From the passage on the Father's mission, list the peoples that the text says make up the bulk of the three great Villages.

# SUPPLIED PASSAGE
== == ==

The Father used at first in his instructions only the Huron language, which the [66] Iroquois all understand, when it is well spoken. He has since composed a discourse on Baptism in the Oiogouen language, using in its composition only simple roots and the study of the Iroquois tongue that he had made during his journey; for he felt assured by experience that if, by means of roots and the various speeches he heard, he could collect a number of words sufficient to express the different actions, he would know the language.

Besides the Village of Oiogouen, which is the Seat of his Mission, he has two others — one four leagues from there, and the other almost six leagues away. These last two are situated on a river which, coming from the direction of Andastogué, flows down, at the distance of four leagues from Onnontagué, and empties into the Ontario. The great [67] quantity of rushes in this river has given the name of Thiohero to the Village that is next to Oiogouen.[10] The peoples that compose the bulk of these three great Villages are partly Oiogouens, partly Hurons, and partly Andastogué prisoners of war. It is in these [Page 179] places that the Father is exercising his zeal, and asking for companions in his Apostolic labors.

== == ==

# EXERCISE DATA
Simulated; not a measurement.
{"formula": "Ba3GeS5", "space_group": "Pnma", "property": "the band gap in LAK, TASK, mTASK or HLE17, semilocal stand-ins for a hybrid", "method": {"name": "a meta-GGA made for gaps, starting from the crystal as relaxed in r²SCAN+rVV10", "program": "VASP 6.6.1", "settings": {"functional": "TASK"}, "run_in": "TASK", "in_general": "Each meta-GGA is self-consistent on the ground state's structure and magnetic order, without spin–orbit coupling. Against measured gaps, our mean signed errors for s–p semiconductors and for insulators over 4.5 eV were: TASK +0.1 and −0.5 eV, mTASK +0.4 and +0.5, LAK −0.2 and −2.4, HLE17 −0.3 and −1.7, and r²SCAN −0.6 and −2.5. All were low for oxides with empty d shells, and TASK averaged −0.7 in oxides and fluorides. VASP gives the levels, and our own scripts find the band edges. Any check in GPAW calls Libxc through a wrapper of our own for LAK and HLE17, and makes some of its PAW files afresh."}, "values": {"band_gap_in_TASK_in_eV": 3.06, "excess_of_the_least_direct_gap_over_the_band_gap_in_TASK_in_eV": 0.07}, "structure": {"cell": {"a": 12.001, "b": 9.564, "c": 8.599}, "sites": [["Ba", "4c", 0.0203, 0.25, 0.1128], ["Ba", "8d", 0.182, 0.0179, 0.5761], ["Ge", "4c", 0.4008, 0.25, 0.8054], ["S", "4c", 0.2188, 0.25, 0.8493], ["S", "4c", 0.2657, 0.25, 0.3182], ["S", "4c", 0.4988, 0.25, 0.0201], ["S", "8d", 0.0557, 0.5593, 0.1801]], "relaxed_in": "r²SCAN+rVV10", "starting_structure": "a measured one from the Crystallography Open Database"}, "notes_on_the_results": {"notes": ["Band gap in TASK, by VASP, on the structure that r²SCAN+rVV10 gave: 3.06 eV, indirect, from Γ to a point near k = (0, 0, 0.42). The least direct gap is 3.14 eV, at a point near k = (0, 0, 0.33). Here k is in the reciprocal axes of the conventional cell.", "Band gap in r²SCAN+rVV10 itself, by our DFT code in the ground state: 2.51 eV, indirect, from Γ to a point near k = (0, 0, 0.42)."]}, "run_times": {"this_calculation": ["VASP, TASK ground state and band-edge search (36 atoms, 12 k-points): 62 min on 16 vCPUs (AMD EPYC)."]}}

== == ==

# FINISHED EXERCISE
- Oiogouens
- Hurons
- Andastogué prisoners of war